(Provided passage):
Charles Chao, CEO and chairman of SINA, which offers a micro blogging service used by 500 million Chinese, said financial services may be the next business to be changed by mobile in China. “The internet makes everything more transparent.”

One company pushing to grow outside China is FunPlus Game, cofounded by Andy Zhong. Looking for a growth market in the next 3 or 4 years, he settled on Europe. After launching in Turkey, he was surprised by interest in the Middle East. Culture and technical innovation both matter in the gaming business, he said, so the company’s top managers all love gaming, hail from several countries, rotate their country location every 3 to 6 months, and work on cross-country teams to develop game features. In contrast, Lau said Tencent’s strategy was to invest in other gaming companies outside China.

Progress on best practices

Intellectual property theft and fraud are still a concern, said Gary Locke, U.S. Ambassador to China. Investors in China need advisors on how to write disclosure agreements, he said, but he added that the situation is improving because China’s own technology companies now have IP to lose. “I think [government] leaders realize [that] to move into a higher wage society, they will need to step up intellectual property rights.”

 

Private equity firms are also concerned with running afoul of the U.S. Foreign Corrupt Practices Act when dealing with Chinese government and business entities, Manning said. Ken Wilcox, chairman of Silicon Valley Bank, agreed. The bank is the only U.S. bank yet licensed to operate directly in China. “At least once a week someone tells me about a niece or nephew at Stanford who would like to work at the bank,” said Wilcox. “We keep meticulous records because J.P. Morgan’s experience [of being investigated by the U.S. Securities and Exchange Commission for hiring children of Chinese business partners] is what all of us experienced, just in a more extreme fashion.” Such a request may seem “polite, correct, and sensible” to someone raised in Chinese culture but dangerous to Americans, he said. “The longer I live in China, the more I see the real cultural differences are subtle.”

Still leading in hardware manufacturing

China’s skills in managing supply chains make it a leader in the hardware end of high-tech manufacturing, speakers said. Labor costs are rising in China, but it is still a challenge in neighboring countries to achieve China’s level of efficiency, said Sidney Lu, chairman and CEO of Taiwanese contract manufacturer Foxconn Interconnect Technology, which makes computer cables and connectors in China. In the hardware area, China is “constantly innovating on the factory floor” added Michael Marks, a private equity investor, founding partner of Riverwood Capital, and a former CEO of manufacturer Flextronics. The consensus of speakers was that Silicon Valley is still better at technical innovation, but China may be better at factory floor innovation. China is also moving quickly to catch up on business model innovations that please regular-Zhou customers.

Stanford graduates quoted in this story are Thomas Manning, MBA ‘79; David Chao, MBA ‘93; Martin Lau, MSEE ‘95; and Annabelle Yu Long, MBA ‘05.

(Exercise objective):
Using the article on Chinese technology business, decide whether each statement below agrees with it. Reply yes or no for each, and quote the exact words that settle it.
1. Andy Zhong picked Europe when he was looking for a growth market.
2. Gary Locke said that the intellectual property situation in China is getting worse.
3. Labor costs in China are going up.

(Information supplied):
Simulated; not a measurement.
{"material": "amorphous Nb₀.₉Zr₀.₁O₂.₄₅ on GaSb", "family": "amorphous insulators on silicon, germanium and other cubic channels", "design": {"channel": "GaSb", "host": "Nb", "guest": "Zr", "share": 0.1, "nitrogen": 0}, "what": "one periodic stack of amorphous Nb₀.₉Zr₀.₁O₂.₄₅ and GaSb(001), with two interfaces", "formula": "Ga48Nb38Zr4O115Sb40", "method": "A stack is periodic, with two abrupt interfaces on GaSb(001), and has no native oxide, interlayer, hydrogen or fixed charge. Both of the channel's faces end in Ga. The insulator has just enough extra anions to take the electrons of the faces' cut bonds. The insulator was melted and quenched between the faces by the learned potential PET-MAD, with every mass set to 25 u, under restraints that keep the channel whole, its back bonds free of anions, the anions apart and the film unpolarised. Then r²SCAN relaxed it for up to about eight steps at one k-point, with the channel's inner planes held, and lined up the two sides by the potentials at their atoms. The insulator's edges are medians over 6 cells of the glass alone, which PET-MAD quenched and r²SCAN relaxed. They are from PBE0 with 1/ε∞ of exact exchange, in one snapshot of PET-MAD's zero-point and 300 K vibrations. The channel's edges are HSE06's at r²SCAN's lattice, with the valence edge raised as spin–orbit coupling raises r²SCAN's. The code is our DFT code, but for the channel's lattice and spin–orbit shift and the glass's ε∞, which are VASP's.", "check_against_measurements": {"summary": "This method failed its check, against internal photoemission from one group on 12 channels and photoemission from seven groups on silicon. Between channels, a change in the insulator's conduction edge over the channel's valence edge was 0.68 eV off (root mean square), where 0.5 was allowed and predicting no change gives 0.70. A change of insulator was 0.69 eV off for electrons, against 0.64, and 0.87 for holes, against 0.92. Without silica, both were about twice as far off as predicting no change. Against internal photoemission, the conduction edges of insulators other than silica lay 0.5 eV too low on silicon, on average, and 0.5 eV too high on germanium. Barriers for holes were 0.7 eV too high on average, and Al₂O₃'s and HfO₂'s on silicon 0.9 to 2.3 eV too high. Nine of the alloy channels weren't compared, SiGe among them. The channel's gap, which the barrier for electrons subtracts, is unchecked, as are the density, the permittivity and the bonds.", "properties": {}}, "caveats": ["The potential feels no long-range field, and it sets where the ions near the interface end up, and so the interface's dipole. Melting eight pairs again in r²SCAN moved their mean barriers by up to 0.7 eV, and the standard errors leave that out.", "A stack has a gap if r²SCAN gives it over 0.3 eV at its one k-point. The others are averaged in, and the mean is unsound if they are the majority.", "By our own rule, a cell is partly crystallised if its cations' strongest Bragg peak is over half a perfect crystal's. Glassy ones have 0.15 to 0.4 of it, and some lie between.", "The hybrid's gaps of these glasses can miss those of real films by about 2 eV either way. Silica's is 9.9 eV against a measured 8.9 (Afanas'ev and Stesmans, 2000)."], "this_stack": {"electron_barrier_ev": 0.865, "hole_barrier_ev": 3.998, "r2scan_gap_at_one_k_point_ev": 0.47}, "mean_of_all_stacks": {"electron_barrier_ev": 0.747, "hole_barrier_ev": 4.116, "percent_with_a_gap": 80.0}, "partly_crystallised": false, "strongest_bragg_peak_of_the_cations": 0.196, "mean_atom_of_the_channel_faces": {"bonds_to_insulator_anions": 2.062, "bonds_to_insulator_cations": 0.062, "bonds_along_the_face": 0.0, "share_with_under_four_bonds": 0.062}, "largest_force_left_ev_angstrom": 0.097, "quench_ps": 13.8, "structure_from_learned_potential": {"lattice_angstrom": [[12.272, 0.0, 0.0], [0.0, 12.272, 0.0], [0.0, 0.0, 37.351]], "sites_fractional": [["Ga", 0.0364, 0.0545, 0.4134], ["Ga", 0.2514, 0.2256, 0.4155], ["Ga", 0.9478, 0.4529, 0.416], ["Ga", 0.2481, 0.79, 0.4059], ["Ga", 0.462, 0.9585, 0.4108], ["Ga", 0.7214, 0.2944, 0.4247], ["Ga", 0.4788, 0.5068, 0.4017], ["Ga", 0.7872, 0.7384, 0.4158], ["Sb", 0.1255, 0.3709, 0.3776], ["Sb", 0.3777, 0.1177, 0.3694], ["Sb", 0.1138, 0.8962, 0.3656], ["Sb", 0.3607, 0.6441, 0.3677], ["Sb", 0.6199, 0.3786, 0.3681], ["Sb", 0.8696, 0.1426, 0.3763], ["Sb", 0.6358, 0.8666, 0.3771], ["Sb", 0.8802, 0.61, 0.3684], ["Ga", 0.0002, 0.2482, 0.3323], ["Ga", 0.2515, 0.0025, 0.3266], ["Ga", 0.0006, 0.7493, 0.329], ["Ga", 0.2407, 0.4958, 0.3311], ["Ga", 0.4985, 0.2464, 0.3283], ["Ga", 0.7601, 0.0051, 0.3335], ["Ga", 0.5075, 0.7548, 0.33], ["Ga", 0.7486, 0.4997, 0.3272], ["Sb", 0.125, 0.125, 0.2875], ["Sb", 0.375, 0.375, 0.2875], ["Sb", 0.125, 0.625, 0.2875], ["Sb", 0.375, 0.875, 0.2875], ["Sb", 0.625, 0.125, 0.2875], ["Sb", 0.875, 0.375, 0.2875], ["Sb", 0.625, 0.625, 0.2875], ["Sb", 0.875, 0.875, 0.2875], ["Ga", 0.0, 0.0, 0.2464], ["Ga", 0.25, 0.25, 0.2464], ["Ga", 0.0, 0.5, 0.2464], ["Ga", 0.25, 0.75, 0.2464], ["Ga", 0.5, 0.0, 0.2464], ["Ga", 0.75, 0.25, 0.2464], ["Ga", 0.5, 0.5, 0.2464], ["Ga", 0.75, 0.75, 0.2464], ["Sb", 0.125, 0.375, 0.2053], ["Sb", 0.375, 0.125, 0.2053], ["Sb", 0.125, 0.875, 0.2053], ["Sb", 0.375, 0.625, 0.2053], ["Sb", 0.625, 0.375, 0.2053], ["Sb", 0.875, 0.125, 0.2053], ["Sb", 0.625, 0.875, 0.2053], ["Sb", 0.875, 0.625, 0.2053], ["Ga", 0.0, 0.25, 0.1643], ["Ga", 0.25, 0.0, 0.1643], ["Ga", 0.0, 0.75, 0.1643], ["Ga", 0.25, 0.5, 0.1643], ["Ga", 0.5, 0.25, 0.1643], ["Ga", 0.75, 0.0, 0.1643], ["Ga", 0.5, 0.75, 0.1643], ["Ga", 0.75, 0.5, 0.1643], ["Sb", 0.125, 0.125, 0.1232], ["Sb", 0.375, 0.375, 0.1232], ["Sb", 0.125, 0.625, 0.1232], ["Sb", 0.375, 0.875, 0.1232], ["Sb", 0.625, 0.125, 0.1232], ["Sb", 0.875, 0.375, 0.1232], ["Sb", 0.625, 0.625, 0.1232], ["Sb", 0.875, 0.875, 0.1232], ["Ga", 0.9991, 0.9995, 0.0836], ["Ga", 0.2463, 0.2573, 0.0814], ["Ga", 0.9978, 0.504, 0.0793], ["Ga", 0.249, 0.7477, 0.0836], ["Ga", 0.494, 0.006, 0.0829], ["Ga", 0.7512, 0.2518, 0.083], ["Ga", 0.5009, 0.501, 0.0824], ["Ga", 0.7502, 0.7488, 0.082], ["Sb", 0.1347, 0.3916, 0.0373], ["Sb", 0.3579, 0.1182, 0.0426], ["Sb", 0.122, 0.8709, 0.0453], ["Sb", 0.3782, 0.6319, 0.0416], ["Sb", 0.6317, 0.3832, 0.0425], ["Sb", 0.8759, 0.1253, 0.0438], ["Sb", 0.624, 0.8809, 0.0446], ["Sb", 0.8764, 0.6405, 0.0372], ["Ga", 0.0492, 0.2128, 0.0098], ["Ga", 0.2424, 0.9754, 0.9987], ["Ga", 0.9725, 0.804, 0.998], ["Ga", 0.2645, 0.5343,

(Result of the exercise):
1. Yes: "Looking for a growth market in the next 3 or 4 years, he settled on Europe."
2. No: "he added that the situation is improving"
3. Yes: "Labor costs are rising in China"